Repository Structure

glydentify_public/
├── src/                  # Core package source code
│   ├── model.py          # GTDonorPredictor model definition
│   ├── dataset.py        # Dataset loading and processing
│   ├── trainer.py        # Training and evaluation logic
│   ├── losses.py         # Custom loss functions (e.g., Asymmetric Loss)
│   └── utils.py          # Utility functions (including foldseek utils)
├── scripts/              # Executable scripts
│   ├── train.py          # Main training script
│   ├── inference.py      # Inference on a folder of PDB/CIF files
│   └── annotate.py       # Annotate structures with attention weights
├── data/                 # Datasets (e.g., gta/train.csv, gtb/test.csv)
├── checkpoints/          # Model checkpoints (e.g., saprot_unimol/gta/)
├── bin/                  # Directory for external binaries (Focus is on Foldseek)
├── requirements.txt      # Python dependencies
└── README.md             # This file

Installation

Clone the repository:

git clone https://github.com/RuiliF/Glydentify.git
cd Glydentify

Environment Setup:

conda create -n glydentify python=3.10
conda activate glydentify

It is recommended to install PyTorch manually first to ensure the correct CUDA version for your hardware.
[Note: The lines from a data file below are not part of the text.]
Al 5.119 1.506 19.474
O 4.545 9.352 19.646
Al 9.459 10.305 19.66
Al 6.372 9.956 19.811
O 3.344 0.884 19.866
O 3.455 6.753 20.027
O 5.936 6.377 20.332
O 1.845 4.253 20.412
O 0.436 1.928 20.462
O 5.983 2.799 20.451
O 7.978 10.189 20.515
Al 0.964 0.203 20.738
Al 6.131 4.616 20.789
Al 4.846 7.756 20.794
O 5.566 0.352 20.881
O 2.051 9.769 20.85
O 9.751 4.701 20.953
O 0.085 7.464 21.031
Al 3.749 10.473 20.967
Al 2.936 5.478 21.126
O 10.425 10.397 21.09
Al 1.277 2.99 21.532
O 6.211 8.772 21.456
O 4.372 4.568 21.655
Al 6.592 1.661 21.825
Al 0.045 5.778 21.846
Al 1.651 8.181 21.791
O 3.606 8.29 22.035
Al 7.589 9.624 22.149
O 1.813 6.298 22.21
O 8.255 2.349 22.264
O 7.173 4.859 22.295
Al 8.856 4.195 22.407
O 0.988 0.493 22.545
O 2.68 2.46 22.53
O 0.413 3.985 22.665
O 3.865 10.952 22.769
Al 4.134 3.368 22.933
Al 10.595 10.255 22.883
O 6.987 0.111 23.022
O 9.058 9.089 23.006
O 5.596 2.389 23.14
O 9.762 5.93 23.112
Al 2.463 0.854 23.325
O 0.765 8.881 23.29
O 5.016 6.466 23.599
Al 6.571 5.778 23.696
Al 4.127 7.933 23.66
Al 9.267 7.465 23.764
Al 5.345 10.85 23.755
Al 8.686 1.715 23.879
O 9.996 0.544 24.208
O 9.311 3.537 24.232
O 7.568 7.181 24.206
O 5.344 9.146 24.262
Al 0.095 3.945 24.357
O 4.055 3.489 24.705
O 2.826 8.075 24.817
O 2.14 0.522 24.985
Al 5.706 2.649 25.019
Al 1.037 8.407 25.019
O 6.701 4.637 25.098
O 7.484 1.961 25.19
O 1.004 5.153 25.243
O 10.264 7.661 25.235
Al 6.532 8.23 25.202
O 5.187 0.817 25.262
O 0.62 2.593 25.366
Al 0.435 0.758 25.503

A periodic cell (Al52Ga20In20NO157Zn20, charge +2, net moment 1 μB), relaxed in r2SCAN:
270
Lattice="11 0 0 0 11 0 0 0 25.6374" pbc="T T T"
O 7.578 9.476 0.234
Ga 8.301 3.735 0.32
O 0.275 9.907 0.257
In 2.583 3.929 0.508
Zn 6.946 0.246 0.674
Zn 3.556 0.511 0.667
O 5.706 7.183 0.667
Ga 5.701 5.294 1.075
O 8.988 5.299 1.113
In 3.58 7.496 1.081
O 1.394 7.705 1.146
In 9.411 9.072 1.058
O 5.86 3.211 1.188
In 10.96 6.126 1.159
O 3.848 5.366 1.346
O 3.109 2.17 1.65
O 9.082 2.627 1.61
Zn 10.98 2.879 1.635
O 3.344 9.805 1.62
O 0.428 0.96 1.76
Zn 1.468 9.625 1.843
O 0.943 4.444 2.181
O 5.833 0.255 2.367
O 9.642 7.526 2.54
O 8.802 10.579 2.485
Ga 5.782 2.088 2.572
O 6.405 5.536 2.868
Zn 8.468 5.788 2.958
Ga 10.375 0.289 3.09
O 4.312 7.683 3.092
Ga 2.84 1.98 3.434
Zn 8.833 2.844 3.495
O 0.4 9.708 3.502
In 4.288 9.861 3.498
O 1.042 6.684 3.713
O 7.142 2.068 3.84
Relaxed structures: amorphous Al0.8Si0.2O0.64N0.64 on GaN

The learned potential PET-MAD made the insulator by melting and quenching. DFT then relaxed each cell, the stacks only partly.

A periodic stack with two interfaces, and hydrogen caps where the channel is cut (Al48Ga120H18N162O42Si12), relaxed in r2SCAN:
402
Lattice="9.5674 5.5237 0 -9.5674 5.5237 0 0 0 46.0404" pbc="T T T"
Ga 1.656 2.78 -0.003
Ga 6.468 5.519 0.022
Ga 1.636 8.319 0.048
Ga -4.736 2.816 0.132
Ga 3.305 5.547 0.081
Ga 0.125 5.571 0.05
Ga -1.455 2.826 0.17
N 0.081 1.81 0.648
N -3.116 1.877 0.625
N -4.704 4.66 0.604
N -6.287 7.381 0.56
N -3.143 7.363 0.574
N -1.527 10.121 0.624
N -7.926 4.618 0.684
N 1.691 4.642 0.696
N 4.876 4.623 0.68
N -1.511 4.676 0.66
N 0.048 7.404 0.669
N 3.244 7.405 0.666
Ga -6.359 7.371 2.548
Ga -3.187 7.366 2.544
Ga -3.181 1.837 2.613
Ga 0.021 1.825 2.599
Ga -7.973 4.608 2.604
Ga -4.772 4.626 2.585
Ga -1.591 4.627 2.608
Ga 1.603 4.607 2.618
Ga 4.796 4.596 2.607
Ga 0 7.374 2.606
Ga 3.186 7.368 2.624
Ga -1.58 10.122 2.577
N 0 0 3.237
N -4.784 2.762 3.237
N -1.595 2.762 3.237
N 1.595 2.762 3.237
N 4.784 2.762 3.237
N -6.378 5.524 3.237
N -3.189 5.524 3.237
N 0 5.524 3.237
N 3.189 5.524 3.237
N 6.378 5.524 3.237
N -1.595 8.286 3.237
N 1.595 8.286 3.237
Ga 0 0 5.194
Ga -4.784 2.762 5.194
Ga -1.595 2.762 5.194
Ga 1.595 2.762 5.194
Ga 4.784 2.762 5.194
Ga -6.378 5.524 5.194
Ga -3.189 5.524 5.194
Ga 0 5.524 5.194
Ga 3.189 5.524 5.194
Ga 6.378 5.524 5.194
Ga -1.595 8.286 5.194
Ga 1.595 8.286 5.194
N -3.189 1.841 5.835
N 0 1.841 5.835
N 3.189 1.841 5.835
N -7.973 4.603 5.835
N -4.784 4.603 5.835
N -1.595 4.603 5.835
N 1.595 4.603 5.835
N 4.784 4.603 5.835
N 7.973 4.603 5.835
N -3.189 7.365 5.835
N 0 7.365 5.835
N 3.189 7.365 5.835
Ga -3.189 1.841 7.791
Ga 0 1.841 7.791
Ga 3.189 1.841 7.791
Ga -7.973 4.603 7.791
Ga -4.784 4.603 7.791
Ga -1.595 4.603 7.791
Ga 1.595 4.603 7.791
Ga 4.784 4.603 7.791
Ga 7.973 4.603 7.791
Ga -3.189 7.365 7.791
Ga 0 7.365 7.791
Ga 3.189 7.365 7.791
N 0 0 8.432
N -4.784 2.762 8.432
N -1.595 2.762 8.432
N 1.595 2.762 8.432
N 4.784 2.762 8.432
N -6.378 5.524 8.432
N -3.189 5.524 8.432
N 0 5.524 8.432
N 3.189 5.524 8.432
N 6.378 5.524 8.432
N -1.595 8.286 8.432
N 1.595 8.286 8.432
Ga 0 0 10.389
Ga -4.784 2.762 10.389
Ga -1.595 2.762 10.389
Ga 1.595 2.762 10.389
Ga 4.784 2.762 10.389
Ga -6.378 5.524 10.389
Ga -3.189 5.524 10.389
Ga 0 5.524 10.389
Ga 3.189 5.524 10.389
Ga 6.378 5.524 10.389
Ga -1.595 8.286 10.389
Ga 1.595 8.286 10.389
N -3.189 1.841 11.029
N 0 1.841 11.029
N 3.189 1.841 11.029
N -7.973 4.603 11.029
N -4.784 4.603 11.029
N -1.595 4.603 11.029
N 1.595 4.603 11.029
N 4.784 4.603 11.029
N 7.973 4.603 11.029
N -3.189 7.365 11.029
N 0 7.365 11.029
N 3.189 7.365 11.029
H -3.189 1.841 12.049
H 0 1.841 12.049
H 3.189 1.841 12.049
H -7.973 4.603 12.049
H -1.595 4.603 12.049
H 4.784 4.603 12.049
H -3.189 7.365 12.049
H 0 7.365 12.049
H 3.189 7.365 12.049
H -3.189 1.841 16.009
H 0 1.841 16.009
H 3.189 1.841 16.009
H -7.973 4.603 16.009
H -1.595 4.603 16.009
H 4.784 4.603 16.009
H -3.189 7.365 16.009
H 0 7.365 16.009
H 3.189 7.365 16.009
N -3.189 1.841 17.029
N 0 1.841 17.029
N 3.189 1.841 17.029
N -7.973 4.603 17.029
N -4.784 4.603 17.029
N -1.595 4.603 17.029
N 1.595 4.603 17.029
N 4.784 4.603 17.029
N 7.973 4.603 17.029
N -3.189 7.365 17.029
N 0 7.365 17.029
N 3.189 7.365 17.029
Ga 0 0 17.669
Ga -4.784 2.762 17.669
Ga -1.595 2.762 17.669
Ga 1.595 2.762 17.669
Ga 4.784 2.762 17.669
Ga -6.378 5.524 17.669
Ga -3.189 5.524 17.669
Ga 0 5.524 17.669
Ga 3.189 5.524 17.669
Ga 6.378 5.524 17.669
Ga -1.595 8.286 17.669
Ga 1.595 8.286 17.669
N 0 0 19.626
N -4.784 2.762 19.626
N -1.595 2.762 19.626
N 1.595 2.762 19.626
N 4.784 2.762 19.626
N -6.378 5.524 19.626
N -3.189 5.524 19.626
N 0 5.524 19.626
N 3.189 5.524 19.626
N 6.378 5.524 19.626
N -1.595 8.286 19.626
N 1.595 8.286 19.626
Ga -3.189 1.841 20.266
Ga 0 1.841 20.266
Ga 3.189 1.841 20.266
Ga -7.973 4.603 20.266
Ga -4.784 4.603 20.266
Ga -1.595 4.603 20.266
Ga 1.595 4.603 20.266
Ga 4.784 4.603 20.266
Ga 7.973 4.603 20.266
Ga -3.189 7.365 20.266
Ga 0 7.365 20.266
Ga 3.189 7.365 20.266
N -3.189 1.841 22.223
N 0 1.841 22.223
N 3.189 1.841 22.223
N -7.973 4.603 22.223
N -4.784 4.603 22.223
N -1.595 4.603 22.223
N 1.595 4.603 22.223
N 4.784 4.603 22.223
N 7.973 4.603 22.223
N -3.189 7.365 22.223
N 0 7.365 22.223
N 3.189 7.365 22.223
Ga 0 0 22.863
Ga -4.784 2.762 22.863
Ga -1.595 2.762 22.863
Ga 1.595 2.762 22.863
Ga 4.784 2.762 22.863
Ga -6.378 5.524 22.863
Ga -3.189 5.524 22.863
Ga 0 5.524 22.863
Ga 3.189 5.524 22.863
Ga 6.378 5.524 22.863
Ga -1.595 8.286 22.863
Ga 1.595 8.286 22.863
N 0 0 24.82
N -4.784 2.762 24.82
N -1.595 2.762 24.82
N 1.595 2.762 24.82
N 4.784 2.762 24.82
N -6.378 5.524 24.82
N -3.189 5.524 24.82
N 0 5.524 24.82
N 3.189 5.524 24.82
N 6.378 5.524 24.82
N -1.595 8.286 24.82
N 1.595 8.286 24.82
Ga 4.767 4.626 25.433
Ga -3.166 7.357 25.448
Ga 6.372 7.367 25.444
Ga -0.019 1.836 25.467
Ga 3.154 1.823 25.472
Ga -4.805 4.593 25.507
Ga -1.604 4.61 25.469
Ga 1.576 4.609 25.495
Ga 0.012 7.366 25.526
Ga 3.183 7.352 25.462
Ga -1.589 10.115 25.466
Ga 1.584 10.121 25.488
N -0.13 1.814 27.407
N 3.076 1.813 27.437
N -1.708 4.619 27.388
N 4.705 4.625 27.376
N 3.143 7.269 27.362
N 6.316 7.322 27.359
N -3.18 7.356 27.403
N -1.63 10.073 27.433
N 1.489 10.117 27.424
N -4.908 4.553 27.483
N 1.466 4.601 27.453
N 0.004 7.378 27.499
Ga 4.742 2.747 27.78
Ga -1.732 2.779 28.017
Ga 6.34 5.505 27.955
Ga 1.419 2.762 28.083
Ga -3.301 5.51 28.072
Ga 3.061 5.48 28.084
Ga 9.49 5.515 28.062
Ga -1.59 8.249 28.124
Ga 4.691 8.188 28.073
Ga -6.544 5.47 28.174
Ga -0.15 5.541 28.189
Ga 1.648 8.286 28.184
O 4.648 2.904 29.599
O -2.076 3.023 29.802
O 6.424 4.998 29.787
O -4.01 5.941 29.768
O 4.961 7.572 29.805
N 2.414 8.397 29.845
N 0.949 2.865 29.951
N -0.658 5.548 29.99
O 9.302 5.576 30.008
N -6.909 5.777 30.14
N 3.091 5.238 30.174
O -1.33 8.348 30.183
Al 4.828 4.46 30.367
Al -5.654 7.076 30.407
Al 7.942 4.611 30.731
Al 3.438 7.103 30.726
Al 1.051 1.078 30.821
Al -0.728 3.784 30.861
Si 1.939 3.987 30.885
Al -6.37 4.097 30.951
Si -0.977 6.841 31.038
Al -3.366 2.6 31.11
Si -3.747 5.658 31.376
O 2.972 2.798 31.473
N -4.475 4.124 31.696
O -4.871 6.754 31.923
N -2.333 6.358 31.991
O 5.242 6.63 31.956
O 5.184 4.034 32.053
N 0.822 4.294 32.113
O 0.245 7.087 32.125
N -1.784 2.865 32.242
O 2.991 8.206 32.25
N 7.566 5.242 32.424
N 0.755 1.168 32.764
Si 5.91 5.378 32.786
Al 4.171 2.747 32.858
Al -1.154 1.245 32.994
Al 1.532 7.798 33.144
Al 1.209 2.951 33.485
Al 0.33 5.435 33.535
Al -4.892 3.92 33.635
O 2.89 3.67 33.84
Al -2.718 6.647 33.817
Al -1.871 3.522 33.996
O 0.795 9.175 33.95
N -6.276 5.097 34.056
Al -8.142 5.4 34.081
N -3.264 4.782 34.345
O -0.997 6.263 34.347
N 1.8 6.355 34.305
N -4.573 7.529 34.332
N 5.248 5.202 34.37
Al 3.299 5.263 34.511
O -1.919 1.756 34.647
N -0.06 3.793 34.557
O 4.831 8.081 34.726
Si -5.744 6.414 34.995
N -2.12 8.326 35.133
Al 5.76 3.504 35.19
O 2.244 1.482 35.276
Al -0.428 9.142 35.295
Al 5.257 6.685 35.625
N -0.044 10.902 35.685
Al -1.385 6.763 35.989
Al -1.441 1.062 36.232
Al -3.525 4.76 36.154
O 3.568 6.081 36.233
Al 1.629 6.412 36.216
Al 0.055 3.909 36.4
O -4.952 5.976 36.423
Al 1.18 0.903 36.632
O 4.931 3.823 36.72
N -1.752 5.074 36.822
N 0.125 7.617 36.764
N 1.553 4.759 37.032
N 6.421 6.387 37.059
N -0.146 2.165 37.18
O -4.397 3.923 37.465
Al 3.353 4.648 37.558
O -2.394 7.753 37.905
Al -5.762 5.154 37.963
N -7.315 6.016 37.972
Al -3.896 8.722 38.178
Si -0.759 7.819 38.26
Al -1.762 5.044 38.62
Si 5.832 6.052 38.638
O 3.884 3.222 38.767
Si -0.098 2.134 38.91
O 4.109 5.77 38.932
Al 2.811 1.832 39.056
Al -4.217 3.39 39.087
O -1.124 3.444 39.25
O -0.769 6.424 39.239
O -0.324 9.008 39.221
N 6.466 4.509 39.298
O -5.918 3.821 39.395
O -0.816 0.832 39.543
O -5.197 6.363 39.452
N 6.043 7.383 39.707
N 1.294 2.499 39.814
N -3.128 4.816 39.915
Al -1.283 10.283 39.882
O 1.55 5.566 40.163
Si -4.144 6.029 40.652
Al -2.04 3.535 40.81
Al 3.252 5.657 40.76
Al 0.013 6.148 40.788
Al 1.13 3.891 40.883
Al 6.106 3.81 41.012
Al -6.397 3.743 41.054
Al 5.389 7.055 41.345
N -3.532 7.445 41.43
O -1.791 9.922 41.629
N -0.588 4.485 41.654
O -5.011 4.964 41.748
N 3.566 7.486 41.661
N 5.033 5.175 41.785
O 1.841 9.926 41.942
O 2.453 4.351 41.982
O 0.144 7.375 41.961
N -3.1 2.831 42.205
Al -4.112 4.235 43.09
Al -3.14 7.389 43.273
Al -1.163 4.617 43.434
Al -1.426 10.033 43.367
Si 5.013 4.799 43.495
Al 3.297 7.386 43.49
Si 1.632 10.022 43.531
Al 1.946 4.612 43.623
Si 0.129 7.367 43.557
Al -2.815 1.953 43.75
N -2.95 5.5 43.896
N 5.25 3.173 44.035
N -1.402 8.162 44.011
N 6.571 5.642 44.084
N 0.281 5.692 44.142
N 1.635 8.224 44.099
N 0.153 10.688 44.058
O -4.698 2.77 44.211
O -6.555 5.062 44.236
N 3.522 5.614 44.175
O -1.546 3.024 44.348
O 1.563 3.098 44.289
Ga 4.87 2.827 45.887
Ga -9.493 5.504 45.937
Ga -3.094 5.543 45.904
Ga -6.354 5.524 46.024
Ga -1.545 8.282 45.981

Run the command below (or check the official PyTorch website for your system):

# Example for Linux with CUDA 12.9
pip install torch==2.8.0+cu129 torchvision==0.23.0+cu129 torchaudio==2.8.0+cu129 --index-url https://download.pytorch.org/whl/cu129

Install rest of the dependencies:

pip install -r requirements.txt

Install Foldseek: To use SaProt-UniMol version, please download the foldseek binary and place it in the bin/ directory. You can download it from this Google Drive Link. Note: This structural encoding approach is based on SaProt.

Docker Setup (Optional but Recommended)

You can run Glydentify inside a Docker container for reproducibility and to easily manage dependencies. Before building the Docker image, ensure you have downloaded the foldseek binary and placed it in the bin/ directory as described above.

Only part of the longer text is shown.